I hope so. Or are you so relieved that you’ve got a body in the Board President position, you did a little happy dance and moved on to the next fire that needed to be put out?

This Chief Volunteer Officer position is no joke. They lead the group that has serious legal and fiduciary responsibilities, among other things. So as you’re gearing up for your next leadership transition, be intentional about setting them up for success.  This can mean the difference between positive, exhilarating mission impact and a ruined reputation, or worse.

Strong leadership matters. We can’t assume everyone is fully equipped to step into the Board President role, regardless of how enthusiastic they are. And yet when I ask CEOs how they are orienting their next Board President, the majority of the time I get a blank stare. At best I hear, “Well, she’s been Vice President so she knows what it’s all about.”

Without a strong leader who has been oriented to the position, you risk:

* Ineffective meetings
* Poor engagement by the rest of the board
* Little accountability
* Weak committees
* Poor attendance
* Lack of a teamwork culture
* Burn out
* Poor reputation, etc.

Remember – this is a partnership between staff and board. Let’s treat it as a leadership development opportunity.

When you take 3 steps toward coaching up the Board President, you can achieve a high performing board with a positive culture.

1. Before the new Board President starts the position: do a quick inventory of their skills and experience against what is needed for the position. Are they a Fortune 100 CEO? Is this their first nonprofit board experience? Do they have group management experience? Everyone is different and will have different needs.

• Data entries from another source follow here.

Laboratory data

| composition | saturation magnetostriction [10⁻⁶], lab-measured |
|---|---|
| Fe2.96Ti0.04O4 (along [111], 290 K) | 87 |
| Gd3Fe5O12 (Ia-3d, garnet, along [100], 78 K) | 4.4 |
| Fe65Co35 | 50 |
| Eu3Fe5O12 (along [100], 298 K) | 21 |
| Fe5Co70Si15B10 (amorphous) | -0.1 |
| Y2Fe14B (300 K) | 23 |
| Fe73Co27 | 35 |
| Ti0.18Fe2.82O4 (spinel, along [100], 80 K) | 142 |
| CoFe2O4 (Fd-3m, ceramic, spinel, no compressive prestress, not field annealed) | -200 |
| Li0.5Al0.35Fe2.15O4 (spinel, along [100]) | -19.1 |
| Fe40Ni38Mo4B18 (amorphous) | 10 |
| Fe2.05Ti0.95O4 (Fd-3m, spinel, along [111], 77 K) | 1300 |
| Y3Fe4.3Sc0.7O12 (along [100], 77 K) | 2.1 |
| Ni (relative to demagnetized state, along [100]) | -54.4 |
| Ni0.8Zn0.2Fe2O4 (spinel) | -18.5 |
| Ni0.6Fe0.4 (300 K) | 25 |
| Fe0.76Al0.24 (13 Al : 87 Fe, taken as weight percent) | 40 |
| Ni0.80Fe0.20 (Fm-3m, fcc (A1), approximate) | 2 |
| Fe0.925Si0.075 (along [100], 77 K) | 16 |
| Ni0.720Fe0.280 (73 wt% Ni, quenched, along [111]) | 14 |
| Fe2.44Ti0.56O4 (titanomagnetite, along [100], 290 K) | 170 |
| Fe (approximate value, along [100]) | 20 |
| Tb0.6Dy0.4 (P63/mmc, hcp, under 7.4 MPa axial compressive stress, along b, 77 K) | 6400 |
| Ni (Fm-3m, fcc, along [100], 298 K) | -66 |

{"formula": "GaN (P63mc, film): Solubility limit of B on Ga sites in wurtzite GaN grown by MOVPE at 1000 °C on 6H-SiC: the largest B fraction held in a single phase, with more boron separating as h-BN (a limit under epitaxial growth, not an equilibrium value; B fraction from X-ray diffraction by Vegard's law)", "source": "experimental", "value [% of Ga sites]": 1.5}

Table 2. Energy gap of some solids
Material	Eg (eV)
LaTa3O9	3.87
LaS3Y	2.0
La2CoIrO6	0.26
LaS0.108Se0.892F	2.23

Band-gap energy
- CuTe2Cl: 1.2 eV
- Cs4PbCl6: 4.37 eV
- Hg3Se2Cl2: 3.2 eV
- CsPbBr1.2Cl1.8: 2.65 eV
Measured properties

compound & method & reflectance [%] \\
\hline
Cd (at 6750 nm, cast) & experiment & 97 \\
Cu12As4S13 (at 650 nm, tennantite) & experiment & 28.8 \\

Forbidden gap
- Bi₂Sn₂O₇: 2.75 eV
- Sr0.5Rb0.5BiO3: 0 eV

Then sit with them and have a conversation to share expectations so there are no surprises. Find out what they would like to know more about. Talk about how you would like to work together and discuss communication preferences.

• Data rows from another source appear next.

Laboratory data

[measured] TiC: melting point = 3290 K
[measured] Er2S3: melting point = 2000 K
[measured] KNO3 (trigonal): melting point = 608 K
[measured] SrWO4: melting point = 1810 K
[measured] HgIn2Te4 (I-4, melting point or solidus): melting point = 980 K
[measured] H2O (ice, at 1 atm): melting point = 273 K
[measured] NaHg (incongruent): melting point = 485 K
[measured] GdF3: melting point = 1520 K
[measured] Al: melting point = 932 K
[measured] BF3 (triple point, 54 mm Hg): melting point = 144 K
[measured] NdS (cubic, column does not distinguish melting from decomposition): melting point = 2410 K
[measured] CS2 (triple point): melting point = 161 K
[measured] ClF3 (solid): melting point = 198 K
[measured] CaTiO3 (perovskite): melting point = 2220 K
[measured] Ti (β (bcc)): melting point = 1940 K
[measured] NaI: melting point = 933 K
[measured] Zr3Si2: melting point = 2500 K
[measured] Cu (ITS-90 freezing point at 1 atm): melting point = 1360 K
[measured] KHF2 (β): melting point = 512 K
[measured] B2H6 (monoclinic): melting point = 108 K
[measured] HBO2 (I): melting point = 509 K
[measured] Te7O6F30: melting point = 316 K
Measured properties

- C (Fd-3m, diamond): zone-centre TO phonon (experimental) 39.9 THz
- ZnSe (F-43m, zincblende): zone-centre TO phonon (experimental) 6.12 THz
- Si (cubic): zone-centre TO phonon (experimental) 15.7 THz
- CdSe: zone-centre TO phonon (experimental) 5.13 THz
- KCl: zone-centre TO phonon (experimental) 4.47 THz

The band gap of Ag5P(S2Cl)2 (2.71 eV) is narrower than that of Cs2PbI2Cl2 (3.04 eV). The band gap in NaBa4Ge3S10Cl amounts to around 3.49 eV. Consider Cs3Sb0.26Bi1.74Cl9, which has a band gap of 2.95 eV. Potassium chlorate(VII) is an insulator. Its band gap is 6.0 eV. What is the band gap of Ce7Ni3? It has none, as it is a metal. Ce5Rh4 has a band gap of 0 eV. It is a metal. For CeIr2, the band gap is zero. Cerium scandate (CeScO3) is a semiconductor with a band gap of 2.91 eV. Ce2Sn5 is a metallic conductor, and has no band gap.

2. Conduct an informal orientation with the outgoing Board President in attendance when possible. There is a lot that goes on behind the scenes that the incoming President may not know about.

Discuss how you build agendas, stay in touch with committee chairs, foster the board-staff partnership, etc. Ask the new Board President to meet with the other Officers to set goals for the year – this is a great first task for a new President!

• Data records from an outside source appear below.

For MgNi3C, the band gap is zero.

Another example is nickel difluoride, with a band gap of 9.0 eV.

CeNiGe3 is a metal, with no band gap.

For ThNi2Al3, the band gap is zero.

The band gap of cerium nickel borocarbide (CeNi2B2C) is 0 eV, as it is metallic.

K(NiS)2 has a band gap of 0 eV. It is a metal.

What is the band gap of CeNi2Ge2? It has none, as it is a metal.

U3Bi4Ni3's band gap is about 0.1 eV.

DyNiSb is a narrow-gap material whose band gap is around 0.13 eV.

Take the band gap of nickel orthotellurate (Ni3TeO6) to be 2.6 eV.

For yttrium diboride, the bandgap is zero. What is the bandgap of CH6BF4N3? It is about 6.42 eV. CsBe2BO3F2 possesses a bandgap of 8.23 eV. KB3P2S10 is a wide-gap material with a bandgap of 3.49 eV.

3. Be sure to follow up with the Board President after their first board meeting to debrief and see how they felt. Set out the plan for the year and be sure to check in periodically, not just on tasks and strategy, but also on how they are adjusting to the new role. Sometimes just being available is all they need.

Hopefully you don’t throw new employees into their positions without some training and orientation. Let’s not do that with our volunteers either. Everyone deserves support and guidance and in this case, the risk to your organization is too great to skip it.